I’ve long found fiction to be one of the most fruitful ways to explore technology. This essay series grows out of my love for the humanities—as a consumer and creator.

SPOILER ALERT: My discussion involves spoilers, so consider yourself warned.

AI predictions (or more generally known as algorithmic predictions), are becoming increasingly common. As applied to human behavior, AI predictions are deeply problematic. It’s hard to imagine a discussion about AI predictions of human behavior that doesn’t reference Minority ReportThe 2002 movie by Stephen Spielberg adapts a 1956 story, “The Minority Report” by Philip K. Dick. Both of these works contribute significantly to the debate about the ethics of AI predictions of human behavior.

Minority Report

This movie was based on a story by Philip K. Dick called “The Minority Report” published in 1956. It was directed by Stephen Spielberg and starred Tom Cruise, Colin Farrell, Samantha Morton, and Max von Sydow.
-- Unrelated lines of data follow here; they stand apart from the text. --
Relaxed structures from a DFT study of an O vacancy near the interface of amorphous Al2O3 on amorphous In3GaZn2O8

They can include metastable forms and reference structures, such as a clean host or a free molecule. Learned potentials proposed many of the starting structures, and made any amorphous part.

A reaction's end (Al52Ga10HIn30O157Zn20, charge +1), relaxed in r2SCAN:
270
Lattice="11 0 0 0 11 0 0 0 26.1985" pbc="T T T"
O 7.547 9.498 0.239
O 0.342 10.056 0.207
In 8.308 3.635 0.381
In 2.603 3.722 0.642
O 5.58 7.175 0.676
Zn 3.615 0.32 0.77
Zn 6.933 0.254 0.84
In 9.422 9.179 1.022
O 5.957 3.203 1.148
Ga 5.742 5.272 1.067
In 3.484 7.449 1.096
O 1.308 7.694 1.152
O 9.161 5.354 1.285
O 3.853 5.228 1.411
In 0.154 5.933 1.373
Zn 0.085 2.392 1.597
O 9.21 2.337 1.69
O 3.266 9.662 1.736
O 3.289 2.014 1.917
Zn 1.342 9.688 1.948
O 1.052 3.977 2.247
H 9.604 7.889 2.322
O 5.827 0.103 2.443
O 0.856 0.775 2.56
O 8.833 10.561 2.573
In 5.338 2.126 2.784
O 6.445 5.562 2.818
Zn 8.41 5.534 3.052
O 3.903 7.268 3.169
Zn 4.152 5.18 3.418
Ga 10.335 0.067 3.497
Ga 2.338 1.525 3.478
Zn 8.882 2.591 3.544
O 0.469 6.506 3.531
O 0.251 9.419 3.642
In 4.243 9.445 3.588
O 7.143 1.944 3.955
Ga 10.194 7.782 4.076
O 4.698 3.505 4.21
O 9.493 4.301 4.173
In 7.235 10.687 4.179
O 3.493 0.333 4.306
In 0.652 4.415 4.308
Zn 2.266 7.102 4.255
O 6.104 8.925 4.262
O 8.542 7.023 4.459
In 6.373 6.884 4.57
O 10.041 1.404 4.66
O 2.631 5.277 4.782
O 1.752 2.575 4.873
O 2.875 8.686 5.231
Zn 1.14 9.481 5.433
In 6.281 2.887 5.626
O 8.784 10.088 5.625
O 6.944 5.008 5.705
O 10.761 8.061 5.874
O 6.314 0.477 5.999
Zn 4.293 0.508 6.057
In 3.091 3.912 6.224
In 9.042 4.731 6.208
O 5.096 6.86 6.239
O 0.208 4.849 6.336
In 9.18 0.961 6.54
Zn 1.109 1.622 6.504
O 4.483 2.385 6.609
O 8.056 2.855 6.785
O 0.959 10.687 6.883
In 8.915 8.434 6.979
Zn 0.389 6.579 7.054
In 3.874 8.229 7.113
Zn 5.872 5.452 7.307
O 10.533 2.21 7.408
O 9.295 6.378 7.58
O 4.258 10.275 7.598
O 2.103 2.793 7.745
O 1.76 7.778 7.854
O 7.109 8.682 7.964
In 6.415 10.73 7.998
O 4.15 4.709 8.06
Ga 0.911 9.477 8.248
O 8.369 0.484 8.432
In 3.981 2.521 8.698
O 10.161 9.066 8.774
O 5.931 1.676 8.92
In 7.748 2.747 8.892
O 6.804 4.798 8.917
In 0.36 3.017 9.106
O 4.348 8.004 9.222
Zn 8.604 5.589 9.251
O 9.412 3.846 9.717
Zn 2.264 7.492 9.811
In 6.536 8.138 9.914
O 1.796 9.629 9.856
In 3.944 10.08 9.864
O 3.265 1.045 9.993
In 4.787 5.2 10.04
O 6.073 10.181 10.171
In 9.212 0.083 10.278
O 10.861 1.281 10.272
O 1.813 3.743 10.392
O 8.486 7.185 10.397
Ga 10.144 8.026 10.363
O 0.515 6.879 10.609
Zn 1.503 0.433 10.66
O 4.606 3.242 10.705
Zn 5.903 1.61 10.922
O 7.92 1.683 10.907
O 3.186 6.307 11.054
O 5.995 6.477 11.147
O 9.842 9.497 11.524
Ga 2.98 2.77 11.572
In 9.181 2.984 11.898
In 1.412 5.311 11.857
O 3.731 9.521 11.996
Zn 7.845 6.407 12.153
O 2.082 1.309 12.304
In 4.477 7.459 12.307
O 10.826 4 12.438
O 7.926 4.556 12.613
O 5.288 1.218 12.689
O 6.243 8.555 12.674
O 2.897 4.098 12.848
Zn 5.505 10.331 12.801
O 9.998 1.374 13.257
Ga 9.919 8.962 13.315
O 8.698 7.566 13.497
Ga 0.815 1.441 13.588
In 2.453 9.471 13.635
O 0.623 8.377 13.715
O 0.902 5.666 14.024
O 3.386 7.533 14.005
Ga 5.886 2.05 14.191
O 5.668 3.894 14.249
Al 10.947 4.228 14.167
Al 7.506 4.225 14.296
O 7.704 2.417 14.429
Zn 3.833 4.482 14.381
In 7.126 8.508 14.583
O 1.306 10.955 14.559
O 0.914 2.874 14.729
O 6.348 10.459 14.662
O 9.404 9.928 14.824
Al 0.748 7.1 14.947
O 9.43 4.495 15.045
In 9.139 1.08 15.2
O 7.268 5.718 15.355
O 3.067 9.404 15.706
O 5.246 1.582 15.918
O 4.04 5.784 15.899
O 10.204 7.266 15.854
Al 3.634 7.653 15.851
O 5.611 7.7 15.938
Al 8.96 5.987 15.955
O 1.915 6.909 16.223
Al 6.14 0.072 16.281
O 3.003 3.54 16.267
Al 9.761 8.969 16.317
Al 1.819 10.54 16.253
Al 5.756 5.874 16.395
Al 1.221 2.652 16.491
O 8.074 8.469 16.623
O 10.379 2.069 16.683
Al 2.366 5.21 16.683
O 7.824 0.408 16.781
O 2.061 1.156 16.865
Al 4.538 2.886 16.94
O 0.288 9.737 16.925
O 0.639 4.332 17.018
O 5.729 4.201 17.218
Al 9.769 3.6 17.376
O 5.495 9.867 17.395
O 8.881 5.187 17.537
Al 6.529 8.295 17.491
O 8.03 2.907 17.816
O 3.853 7.776 17.862
O 6.604 6.435 17.968
Al 7.255 4.479 18.113
O 2.591 10.282 18.216
Al 7.912 1.25 18.331
Al 4.084 9.429 18.346
O 4.206 2.059 18.442
O 2.54 5.323 18.436
Al 2.546 1.159 18.696
Al 0.83 9.643 18.66
O 1.424 2.595 18.79
Al 2.699 6.984 18.936
Al 1.1 4.394 19.071
O 6.465 0.643 19.167
O 10.192 3.517 19.171
O 1.319 8.026 19.152
O 6.816 8.586 19.249
O 10.139 9.12 19.255
O 9.318 0.91 19.36
O 0.78 0.229 19.55
Al 10.879 1.877 19.524
O 0.034 5.777 19.454
Al 7.204 6.852 19.689
O 7.483 4.785 19.868
Al 10.654 7.469 19.897
Al 5.073 1.599 19.956
Al 9.421 5.064 19.951
O 8.915 6.843 20.034
O 4.526 9.416 20.144
Al 6.372 10.05 20.282
Al 9.466 10.378 20.252
O 3.351 0.934 20.398
O 3.419 6.819 20.538
O 1.845 4.332 20.881
O 5.925 6.452 20.881
O 5.908 2.9 20.953
O 7.961 10.247 21.075
O 0.437 1.923 21.265
Al 6.131 4.7 21.318
Al 4.805 7.818 21.289
Al 0.945 0.211 21.44
O 5.576 0.435 21.401
Al 3.793 10.544 21.476
O 9.812 4.647 21.63
Al 2.933 5.528 21.63
O 0.144 7.472 21.609
O 2.085 9.861 21.556
O 10.407 10.424 21.725
O 6.133 8.841 21.988
Al 1.377 3.115 22.065
O 4.353 4.614 22.212
Al 6.491 1.775 22.278
Al 1.692 8.173 22.382
Al 0.089 5.787 22.497
O 3.605 8.263 22.596
Al 7.545 9.582 22.649
O 8.159 2.297 22.761
O 7.165 4.873 22.841
O 1.864 6.317 22.792
O 2.756 2.426 23.008
Al 8.817 4.125 23.011
O 0.626 4.056 23.304
O 3.976 10.927 23.294
O 0.992 0.429 23.443
Al 10.445 10.005 23.415
Al 4.133 3.426 23.514
O 8.968 8.916 23.458
O 7.045 0.065 23.628
O 5.582 2.412 23.691
O 9.796 5.941 23.726
Al 2.637 0.865 23.876
O 0.73 8.812 23.862
Al 6.532 5.775 24.249
O 4.965 6.412 24.155
Al 4.108 7.888 24.222
Al 8.4 1.333 24.264
Al 9.216 7.404 24.402
Al 5.39 10.783 24.358
O 9.803 0.292 24.583
O 9.343 3.51 24.671
O 7.522 7.142 24.84
O 5.338 9.087 24.842
Al 0.096 3.809 24.93
Al 0.521 0.588 25.341
O 4.011 3.392 25.299
O 2.781 8.028 25.356
O 2.344 0.595 25.554
Al 5.688 2.579 25.604
O 6.622 4.644 25.613
Al 0.99 8.38 25.615
O 7.46 1.812 25.694
O 5.182 0.76 25.832
O 0.458 2.304 25.843
O 10.23 7.754 25.799
Al 6.518 8.217 25.846
O 1.027 4.916 25.936

A reaction's end (Al52Ga10HIn30O157Zn20, charge +1), relaxed in r2SCAN:
270
Lattice="11 0 0 0 11 0 0 0 26.1985" pbc="T T T"
In 8.374 3.607 0.31
O 7.529 9.284 0.449
In 2.608 3.566 0.474
O 5.545 7.04 0.624
Zn 3.727 0.388 0.704
Zn 7.114 0.155 0.901
Ga 5.684 5.152 1.021
O 6.008 3.146 1.118
In 3.476 7.403 1.085
O 9.246 5.357 1.238
O 1.343 7.738 1.201
O 3.799 5.122 1.377
In 0.283 5.915 1.408
Zn 0.053 2.547 1.484
In 9.117 8.59 1.607
O 3.414 9.693 1.636
O 9.19 2.331 1.706
Zn 1.552 10.158 1.679
O 3.349 2.02 1.911
O 1.085 3.997 2.279
O 5.887 0.086 2.438
O 0.87 0.962 2.459
O 8.821 10.544 2.579
In 5.393 2.098 2.761
O 6.423 5.468 2.755
Zn 8.334 5.36 2.954
H 0.386 8.765 3.1
O 3.91 7.209 3.168
Ga 10.362 0.18 3.295
Zn 3.952 4.991 3.331
Ga 2.379 1.62 3.469
O 0.619 9.645 3.451
Zn 8.861 2.527 3.567
O 0.414 6.503 3.562
In 4.226 9.432 3.558
O 7.137 1.906 4.004
O 9.446 4.248 4.129
Ga 9.874 7.52 4.061
O 4.606 3.394 4.185
O 6.099 8.843 4.177
In 7.193 10.647 4.204
O 3.425 0.305 4.271
In 0.584 4.374 4.332
Zn 2.258 7.072 4.254
In 6.156 6.762 4.486
O 10.074 1.333 4.641
O 8.353 6.689 4.644
O 2.574 5.247 4.786
O 1.721 2.572 4.897
O 2.855 8.659 5.215
Zn 1.088 9.398 5.417
In 6.204 2.791 5.667
O 6.716 4.889 5.699
O 10.61 8.084 5.715
O 8.659 10.089 5.687
O 6.186 0.443 5.981
Zn 4.167 0.479 6.047
In 8.85 4.859 6.098
In 3.054 3.913 6.244
O 0.042 4.872 6.311
O 5.046 6.879 6.266
In 9.143 0.967 6.514
Zn 1.096 1.58 6.51
O 4.388 2.35 6.627
O 8.052 2.86 6.756

Si 3.695 3.687 4.937
Si 11.381 3.734 4.86
Si 3.7 7.545 4.905
Si 11.323 7.558 4.86
Si 3.644 -0.092 5.043
Si 5.655 -0.109 6.224
Si 9.478 -0.095 6.188
Si 1.739 3.696 6.249
Si 5.641 3.681 6.233
Si 9.406 3.721 6.157
Si 1.727 7.554 6.203
Si 5.641 7.577 6.209
Si 9.379 7.561 6.17
Si 1.671 -0.098 6.251
Si 9.412 5.643 7.547
Si 1.706 9.495 7.544
Si 9.43 9.506 7.527
Si 1.717 1.792 7.619
Si 5.624 1.776 7.604
Si 9.449 1.809 7.563
Si 1.736 5.643 7.585
Si 5.64 5.638 7.561
Si 5.614 9.505 7.566
Si 3.675 1.765 8.928
Si 7.536 1.772 8.949
Si 3.69 5.648 8.925
Si 11.347 5.641 8.932
Si 3.643 9.512 8.884
Si 7.53 9.517 8.927
Si 11.351 9.503 8.911
Si 11.354 1.791 8.96
Si 7.527 5.642 8.956
Si 3.654 -0.153 10.296
Si -0.184 -0.145 10.321
Si 7.518 -0.14 10.338
Si -0.178 3.706 10.301
Si 3.679 3.69 10.268
Si 7.517 3.694 10.283
Si -0.179 7.6 10.276
Si 3.654 7.609 10.264
Si 7.526 7.598 10.284
Si 1.766 3.668 11.642
Si 5.593 3.698 11.635
Si 9.433 3.655 11.625
Si 9.458 7.62 11.631
Si 5.58 7.672 11.614
Si 1.755 -0.157 11.693
Si 5.558 -0.144 11.674
Si 9.451 -0.142 11.695
Si 1.742 7.572 11.658
Si 9.477 5.628 12.846
Si 5.533 5.708 12.854
Si 5.555 1.773 13.026
Si 1.751 5.6 12.967
Si 1.742 1.766 13.068
Si 9.438 1.773 13.066
Si 1.798 9.472 13.081
Si 5.61 9.535 13.117
Si 9.443 9.504 13.081
Si 7.512 5.785 14.051
Si -0.217 5.45 14.255
Si 3.689 5.685 14.318
Si -0.188 1.719 14.45
Si 7.474 1.736 14.39
Si 3.669 1.823 14.449
Si -0.156 9.426 14.402
Si 3.704 9.467 14.533
Si 7.551 9.63 14.523
Si 7.323 3.869 15.295
Si -0.13 7.374 15.536
Si 7.522 7.556 15.603
Si -0.192 -0.233 15.812
Si 3.729 -0.096 15.824
Si -0.265 3.624 15.841
Si 3.607 3.818 15.756
Si 3.727 7.484 15.885
Si 7.618 -0.012 16.058
Si 9.066 3.866 16.751
Si 5.619 4.452 16.809
Si 9.483 7.092 16.781
Si 1.678 6.887 16.936
Si 1.739 0.175 17.032
Si 5.774 6.801 16.958
H 1.716 1.673 17.065
Si 1.697 4.386 17.069
Si 5.58 -0.045 17.309
N 9.285 5.435 17.42
Si 9.675 -0.042 17.476
O 8.307 2.766 17.789
O 1.359 7.852 18.243
O 5.368 10.11 18.222
N 5.651 1.343 18.428
O 6.039 3.954 18.359
N 9.774 7.636 18.427
O 10.242 1.115 18.533
O 6.279 6.971 18.521
O 9.467 10.239 18.475
Si 6.902 2.6 18.606
O 1.977 3.716 18.556
Si 9.703 6.007 18.952
Si 1.841 -0.058 19.365
Si 9.383 8.937 19.43
O 11.135 5.441 19.466
N 3.558 -0.108 19.618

The movie is set in 2054. The protagonist, John Anderton, works in a special law enforcement unit (Precrime) that uses psychics — called “precogs” — to predict future crimes. People are arrested before the crime occurs.

My favorite parts of the movie involve some of the smaller diversions. The movie depicts a future surveillance society that is not cold and drab like Orwell’s world of Big Brother. This world is filled with flashing screens and an endless barrage of stimulation. The surveillance isn’t just by the government but also by businesses.

The movie depicts the risks of biometric identification. Iris scanners are everywhere, and when the protagonist walks by a TV monitor, he is addressed by his name and a targeted ad is delivered to him. Anderton must replace his eyes to evade biometric surveillance.

The main action of the movie is precipitated when Anderton, who runs the precrime unit, discovers that the precogs have predicted he will murder a man (Leo Crow). He doesn’t initially know why, but because the predictions are so accurate, he flees before he can be arrested.

The movie explores the theme of the limitations of prediction and free will. The precogs who had a vision of the murder had a correct vision, but the movie shows that the vision can be interpreted in different ways.

Anderton’s killing of Crow was a set up to create the conditions for Anderton to want to kill Crow by making Anderton think Crow was the man who kidnapped and murdered his son.

Crow wanted Anderton to kill him so his family could get a big payout. Anderton was intent on killing Crow but then changed his mind. Crow and Anderton scuffled, and the gun went off, killing Crow. The precogs saw the vision, but the key was how it was interpretated and what was going on in the minds of Anderton and Crow. The movie shows the limitation of prediction, which foretold only part of the story. The precog predictions were incomplete because they didn’t reveal Anderton’s mental state, which is a key component for a crime. The prediction only foretold the act, but crimes require both an act (actus reus) and a mental state (mens rea).

As Hideyuki Matsumi and I wrote in our article, The Prediction Society:

The movie depicts a dystopian future, where people are punished before they do anything wrong. People are at the mercy of predictions about their future, with no ability to contest them. When Anderton learns about the prediction that he will commit murder, he doesn’t try to argue because he knows it is futile. Instead, he runs.

We are not yet living in the harrowing world of Minority Report, but we are well along the path toward it—and in some cases, we are coming uncomfortably close to it. Every day, incarceration decisions are made based on algorithmic predictions of future crimes. Every day, people are denied jobs or loans based on predictions about things they haven’t yet done. The escalating collection of vast quantities of personal data, gathered from a burgeoning number of connected devices, is being fed into more and more algorithms, generating countless predictions on a scale hitherto unimaginable.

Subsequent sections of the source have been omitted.